Goal of the exercise:
Please answer these from the text about Delphi Corporation below, numbering your replies to match.
1. On what date was Delphi spun off from GM?
2. What does the local Western New York plant make for GM automobiles?
3. What 52-week high is given for Delphi stock?

**** Text block

GM Customer Faces Bankruptcy
The front page of today's Sunday August 14, 2005 BUFFALO NEWS featured a story concerning the imminent bankruptcy of DELPHI CORPORATION --- a GENERAL MOTORS subcontractor and customer that employs 4,000 people in the Western New York area --- workers who make an average of $27 dollars per hour in salary plus benefits and retirement pensions. DELPHI makes vehicle electronics systems for GM and was itself "spun-off" from GM on May 28, 1999. The local Western New York plant makes radiators and air-conditioning units for GM automobiles
Currently, DELPHI stock is trading at only $5.56, down from its' 52-week high of $9.63. This represents a 43% decrease in the price of the stock, which is reflective of GM's problems --- which itself is bankrupt.

********
**** Data

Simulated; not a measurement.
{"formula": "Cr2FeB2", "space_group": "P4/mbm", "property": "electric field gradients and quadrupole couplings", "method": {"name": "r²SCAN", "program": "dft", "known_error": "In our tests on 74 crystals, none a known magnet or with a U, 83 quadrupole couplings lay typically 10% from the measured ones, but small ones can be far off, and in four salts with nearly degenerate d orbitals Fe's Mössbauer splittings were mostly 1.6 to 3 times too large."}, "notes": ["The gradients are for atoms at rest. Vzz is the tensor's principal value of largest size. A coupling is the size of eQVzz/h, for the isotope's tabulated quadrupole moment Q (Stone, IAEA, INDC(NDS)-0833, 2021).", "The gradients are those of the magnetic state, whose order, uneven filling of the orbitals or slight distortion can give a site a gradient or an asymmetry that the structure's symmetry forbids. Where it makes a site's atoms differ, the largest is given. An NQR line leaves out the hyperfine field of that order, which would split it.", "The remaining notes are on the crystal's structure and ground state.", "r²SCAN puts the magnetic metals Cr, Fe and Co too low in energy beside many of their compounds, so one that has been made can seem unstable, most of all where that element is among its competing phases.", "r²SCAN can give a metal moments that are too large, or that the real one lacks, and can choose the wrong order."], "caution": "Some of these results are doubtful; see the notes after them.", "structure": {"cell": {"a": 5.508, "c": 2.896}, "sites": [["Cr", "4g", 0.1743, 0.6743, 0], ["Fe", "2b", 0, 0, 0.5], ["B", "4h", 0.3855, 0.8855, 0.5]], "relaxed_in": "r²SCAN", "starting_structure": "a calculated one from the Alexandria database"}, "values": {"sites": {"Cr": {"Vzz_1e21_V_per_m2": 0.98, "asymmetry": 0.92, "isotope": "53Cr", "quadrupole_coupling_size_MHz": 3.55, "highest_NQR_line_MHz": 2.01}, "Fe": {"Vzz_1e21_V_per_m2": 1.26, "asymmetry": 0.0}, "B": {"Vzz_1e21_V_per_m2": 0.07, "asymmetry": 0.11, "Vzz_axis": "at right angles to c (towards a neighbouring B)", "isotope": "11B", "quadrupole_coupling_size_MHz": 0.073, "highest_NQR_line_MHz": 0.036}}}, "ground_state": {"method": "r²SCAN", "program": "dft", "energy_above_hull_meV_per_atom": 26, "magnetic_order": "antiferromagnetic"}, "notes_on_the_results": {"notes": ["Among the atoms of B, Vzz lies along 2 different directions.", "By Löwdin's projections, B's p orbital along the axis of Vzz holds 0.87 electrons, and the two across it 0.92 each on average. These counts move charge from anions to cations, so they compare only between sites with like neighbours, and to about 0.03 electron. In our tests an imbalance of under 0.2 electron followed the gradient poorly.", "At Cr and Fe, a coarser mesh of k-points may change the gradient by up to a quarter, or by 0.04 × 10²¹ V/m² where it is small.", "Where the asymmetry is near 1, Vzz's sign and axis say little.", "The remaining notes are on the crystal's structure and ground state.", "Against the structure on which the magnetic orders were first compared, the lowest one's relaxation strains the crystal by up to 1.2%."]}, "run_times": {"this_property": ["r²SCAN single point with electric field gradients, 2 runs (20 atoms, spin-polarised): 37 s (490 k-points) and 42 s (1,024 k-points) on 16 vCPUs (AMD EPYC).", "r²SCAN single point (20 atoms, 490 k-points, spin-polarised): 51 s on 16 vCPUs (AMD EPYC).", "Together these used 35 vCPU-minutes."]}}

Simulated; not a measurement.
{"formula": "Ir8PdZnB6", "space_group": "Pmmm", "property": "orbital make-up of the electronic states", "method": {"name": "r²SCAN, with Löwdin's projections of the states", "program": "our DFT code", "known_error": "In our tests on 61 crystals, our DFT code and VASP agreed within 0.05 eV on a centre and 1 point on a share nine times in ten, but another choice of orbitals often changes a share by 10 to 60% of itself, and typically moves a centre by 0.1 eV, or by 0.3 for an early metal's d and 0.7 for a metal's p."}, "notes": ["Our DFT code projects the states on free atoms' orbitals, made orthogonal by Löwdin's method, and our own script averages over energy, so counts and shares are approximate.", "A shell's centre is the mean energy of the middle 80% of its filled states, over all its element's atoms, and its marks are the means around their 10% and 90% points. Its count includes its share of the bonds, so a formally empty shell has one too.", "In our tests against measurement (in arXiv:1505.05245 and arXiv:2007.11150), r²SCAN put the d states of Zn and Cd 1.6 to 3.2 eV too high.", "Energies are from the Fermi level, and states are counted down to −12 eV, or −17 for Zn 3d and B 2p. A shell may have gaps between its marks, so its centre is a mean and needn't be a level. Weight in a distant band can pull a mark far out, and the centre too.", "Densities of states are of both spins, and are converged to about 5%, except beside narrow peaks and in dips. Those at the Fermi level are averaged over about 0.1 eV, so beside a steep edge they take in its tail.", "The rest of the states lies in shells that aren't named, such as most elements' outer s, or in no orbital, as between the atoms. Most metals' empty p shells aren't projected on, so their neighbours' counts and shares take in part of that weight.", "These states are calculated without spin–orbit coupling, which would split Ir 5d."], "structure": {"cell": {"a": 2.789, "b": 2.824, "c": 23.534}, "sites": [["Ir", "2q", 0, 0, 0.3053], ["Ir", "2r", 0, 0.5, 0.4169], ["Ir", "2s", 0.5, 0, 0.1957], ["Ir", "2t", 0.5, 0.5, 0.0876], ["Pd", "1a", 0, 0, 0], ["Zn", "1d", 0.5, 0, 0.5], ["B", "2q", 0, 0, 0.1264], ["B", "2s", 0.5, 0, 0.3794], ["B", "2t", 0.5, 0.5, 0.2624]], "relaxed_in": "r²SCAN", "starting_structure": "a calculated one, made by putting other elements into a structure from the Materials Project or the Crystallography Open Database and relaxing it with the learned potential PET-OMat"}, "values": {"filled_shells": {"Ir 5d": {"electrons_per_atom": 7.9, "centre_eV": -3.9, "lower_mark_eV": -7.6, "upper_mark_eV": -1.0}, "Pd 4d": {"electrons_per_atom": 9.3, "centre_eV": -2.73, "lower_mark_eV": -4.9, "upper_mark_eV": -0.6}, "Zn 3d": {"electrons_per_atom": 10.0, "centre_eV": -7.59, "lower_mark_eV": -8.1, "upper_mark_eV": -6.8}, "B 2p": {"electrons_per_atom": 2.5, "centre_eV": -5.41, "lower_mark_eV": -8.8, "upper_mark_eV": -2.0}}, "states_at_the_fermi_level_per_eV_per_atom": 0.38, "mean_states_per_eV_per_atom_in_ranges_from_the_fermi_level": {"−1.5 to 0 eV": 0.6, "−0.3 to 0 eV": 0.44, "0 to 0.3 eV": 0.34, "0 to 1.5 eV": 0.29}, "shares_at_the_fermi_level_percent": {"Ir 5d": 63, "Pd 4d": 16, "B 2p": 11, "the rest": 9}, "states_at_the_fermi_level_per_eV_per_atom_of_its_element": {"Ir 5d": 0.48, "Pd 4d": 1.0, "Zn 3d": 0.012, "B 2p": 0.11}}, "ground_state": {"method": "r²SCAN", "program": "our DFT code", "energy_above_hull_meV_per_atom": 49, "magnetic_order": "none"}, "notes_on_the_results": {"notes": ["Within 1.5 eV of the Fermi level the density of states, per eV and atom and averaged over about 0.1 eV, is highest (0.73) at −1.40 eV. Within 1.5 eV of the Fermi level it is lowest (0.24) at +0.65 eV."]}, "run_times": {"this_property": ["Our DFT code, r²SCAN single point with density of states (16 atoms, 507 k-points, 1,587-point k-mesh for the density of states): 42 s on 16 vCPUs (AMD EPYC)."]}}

********

Reply to the exercise:
1. May 28, 1999
2. Radiators and air-conditioning units
3. $9.63